Exhibit A for Nelson, Willie, Hugh being irrepressible as ever is “Wives and Girlfriends” which manages to make a breezy, fun song out of one of Willie’s corny old man jokes. Exhibit B for Willie “Booger Red” Nelson still being a formidable songwriter is the karate combo of “The Wall” and “Guitar In The Corner.”

It’s weird saying this, but I feel like we won’t know if Willie is still writing classics like “Crazy” because he hasn’t stopped writing and because the sort of interpretive singing where a Patsy Cline or a Ray Price takes a song and makes it such a deep and lasting part of their persona is mostly gone. It’s the same way with Dylan and rock bands. Any chimp could sing a Thomas Rhett or Imagine Dragons song. We’re having a hard time gauging the quality of these all-time champs work because no one else is blowing it up like they used to. Not that a Dylan or a Willie needs the help.
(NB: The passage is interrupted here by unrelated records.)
DFT results

In₂Ga₂S₂TeSe [P31m] by PBE+D3(BJ) -> formation energy -0.45 eV/atom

| Compound | Case | Functional | Remark | Result |
|---|---|---|---|---|
| amorphous InGaZnO4 (cooled at 270 K/ps) | Ga atom (bonded to 4 O; 3.59 Å from the defect) at an O vacancy holding one H (charge +1; as H on metal; the missing O was bonded to 2 In and 1 Ga; nearest metals Ga at 1.5 Å, In at 2.2 Å, In at 2.7 Å, Ga at 3.5 Å and Ga at 3.6 Å) | LAK on r2SCAN geometries | such values missed their lab check; a learned potential made the glass | NQCC C_Q for Ga-71 -11.1 MHz |
| AlCl3 adsorbed on amorphous SiO2 (OSiMe3: 2.1 nm⁻², OH: 2.1 nm⁻²) | associative (non-dissociative) adsorption at 0.69 nm⁻² | RPA@PBEsol//r2SCAN+rVV10 | not checked against measurements; distant slab atoms move, so it may depend on the cell's size; one small patch, and a learned potential made the glass; counts from the monomer, though the vapour can be largely dimers; the surface is metastable, as it has a lower form | E_slab+ads − E_slab − E_ads,free -1.43 eV |
| unsupported (110) nanosheet comprising 6 cationic layers of t-HfO2 (P42/nmc) | Miller indices refer to a 3.6 × 3.6 × 5.2 Å cell, 2 O per 26 Å² cell on each surface replaced by 2 F each | r2SCAN+rVV10 | not checked against measurements; it may have no barrier to the lower form; only metastable | effective coordination number in cation layer 1 from the surface, averaged over both faces 6.9; effective coordination number in cation layer 2 from the surface, averaged over both faces 6.6; effective coordination number in cation layer 3 from the surface, averaged over both faces 6.8 |
| S in place of one Ru atom 4.6 Å below the Ru(10-10) surface | - | r2SCAN+rVV10 on rescaled rev-vdW-DF2 geometries | the same calculation in rev-vdW-DF2 missed its lab check on pure metals | formation energy of substitutional S on the Ru site relative to H2S(g) − H2(g) and Ru(s) 2.11 eV |
| silicon (100)-(2×1) with a single fluorine on each dimer atom | etch step (*Si)2(*SiF)SiF → the surface without it + SiF2(g) (SiF2 leaving, with its neighbour's F), surface unit cell of 1.18 nm² | r2SCAN+rVV10 | not checked against measurements | reaction energy to separated products at the most favorable site found 4.92 eV |
| hydroxyl-terminated α-Al2O3(0001) (15.3 μ-OH/nm²) | band of the Al-O stretch of OH bonded to two Al (the lower in wavenumber of 2 such; 2 modes per cell) at the reacting site after the step O-H* + MoOCl4 → O-MoOCl3* + HCl, 1.4 nm² supercell | rev-vdW-DF2 | not checked against measurements; the product may have lower forms; less sure, as it couples to atoms that were held | IR band intensity per simulation cell (electric field along the surface normal) 2.7 km/mol |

More or less to that end, John Anderson stops by to join in on the “The Songwriters” and Jamey Johnson swaps verses on “From The Git Go.” If they insist on bringing back The Highwayman can we please have Josh Turner and Jamey Johnson filling in for Johnny and Waylon? Both serve admirably in their roles, but Johnson takes the prize for the steely menace in his delivery.

After 48-ish full on albums, what is there to say about a Willie Nelson record? Mickey Raphael’s harmonica gets more sympathetically, gorgeously creaky sounding next to Willie’s ever more patina’d voice and guitar. There’s a Jesus song, a cheating song, an outlaw song, a song about being on the road. You’ve heard a lot of these before, and if you’re listening, you want to hear more of them. If “Spirit” found Willie looking back at life almost 20 years ago and finding love, mystery, and faith the latest Willie records find him as an octogenarian looking back at life and finding it full of badass friends, family, and hustle. Like they say; It’s Willie’s world, friends, and we’re all just living in it.